TASK ITEM ->
Down to the final line, return the records unchanged.

MATERIAL FOR THE TASK ->

---*---

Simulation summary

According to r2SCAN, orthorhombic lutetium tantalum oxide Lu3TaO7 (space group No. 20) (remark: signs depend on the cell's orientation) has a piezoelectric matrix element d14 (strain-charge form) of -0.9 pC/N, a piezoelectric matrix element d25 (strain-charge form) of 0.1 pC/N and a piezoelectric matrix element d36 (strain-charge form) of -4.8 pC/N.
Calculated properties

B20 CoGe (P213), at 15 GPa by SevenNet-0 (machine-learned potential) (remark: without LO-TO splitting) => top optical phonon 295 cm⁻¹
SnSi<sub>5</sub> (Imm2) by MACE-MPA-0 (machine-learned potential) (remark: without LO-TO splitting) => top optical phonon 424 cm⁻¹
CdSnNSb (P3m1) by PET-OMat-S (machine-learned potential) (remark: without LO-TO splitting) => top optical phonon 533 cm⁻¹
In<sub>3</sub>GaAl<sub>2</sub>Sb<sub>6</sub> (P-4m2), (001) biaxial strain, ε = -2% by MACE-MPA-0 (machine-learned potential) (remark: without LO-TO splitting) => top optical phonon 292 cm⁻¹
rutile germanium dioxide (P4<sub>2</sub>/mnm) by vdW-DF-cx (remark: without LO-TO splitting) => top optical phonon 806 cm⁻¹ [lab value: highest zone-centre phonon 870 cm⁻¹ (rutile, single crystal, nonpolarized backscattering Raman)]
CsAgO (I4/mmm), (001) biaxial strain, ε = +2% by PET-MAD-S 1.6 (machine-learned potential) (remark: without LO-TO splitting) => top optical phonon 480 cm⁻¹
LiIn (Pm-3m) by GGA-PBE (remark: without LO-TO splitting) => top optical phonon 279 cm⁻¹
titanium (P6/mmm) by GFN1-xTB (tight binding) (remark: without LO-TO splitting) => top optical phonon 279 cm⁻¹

---*---

ANSWER BOX ->
Simulation summary

According to r2SCAN, orthorhombic lutetium tantalum oxide Lu3TaO7 (space group No. 20) (remark: signs depend on the cell's orientation) has a piezoelectric matrix element d14 (strain-charge form) of -0.9 pC/N, a piezoelectric matrix element d25 (strain-charge form) of 0.1 pC/N and a piezoelectric matrix element d36 (strain-charge form) of -4.8 pC/N.
Calculated properties

B20 CoGe (P213), at 15 GPa by SevenNet-0 (machine-learned potential) (remark: without LO-TO splitting) => top optical phonon 295 cm⁻¹
SnSi<sub>5</sub> (Imm2) by MACE-MPA-0 (machine-learned potential) (remark: without LO-TO splitting) => top optical phonon 424 cm⁻¹
CdSnNSb (P3m1) by PET-OMat-S (machine-learned potential) (remark: without LO-TO splitting) => top optical phonon 533 cm⁻¹
In<sub>3</sub>GaAl<sub>2</sub>Sb<sub>6</sub> (P-4m2), (001) biaxial strain, ε = -2% by MACE-MPA-0 (machine-learned potential) (remark: without LO-TO splitting) => top optical phonon 292 cm⁻¹
rutile germanium dioxide (P4<sub>2</sub>/mnm) by vdW-DF-cx (remark: without LO-TO splitting) => top optical phonon 806 cm⁻¹ [lab value: highest zone-centre phonon 870 cm⁻¹ (rutile, single crystal, nonpolarized backscattering Raman)]
CsAgO (I4/mmm), (001) biaxial strain, ε = +2% by PET-MAD-S 1.6 (machine-learned potential) (remark: without LO-TO splitting) => top optical phonon 480 cm⁻¹
LiIn (Pm-3m) by GGA-PBE (remark: without LO-TO splitting) => top optical phonon 279 cm⁻¹
titanium (P6/mmm) by GFN1-xTB (tight binding) (remark: without LO-TO splitting) => top optical phonon 279 cm⁻¹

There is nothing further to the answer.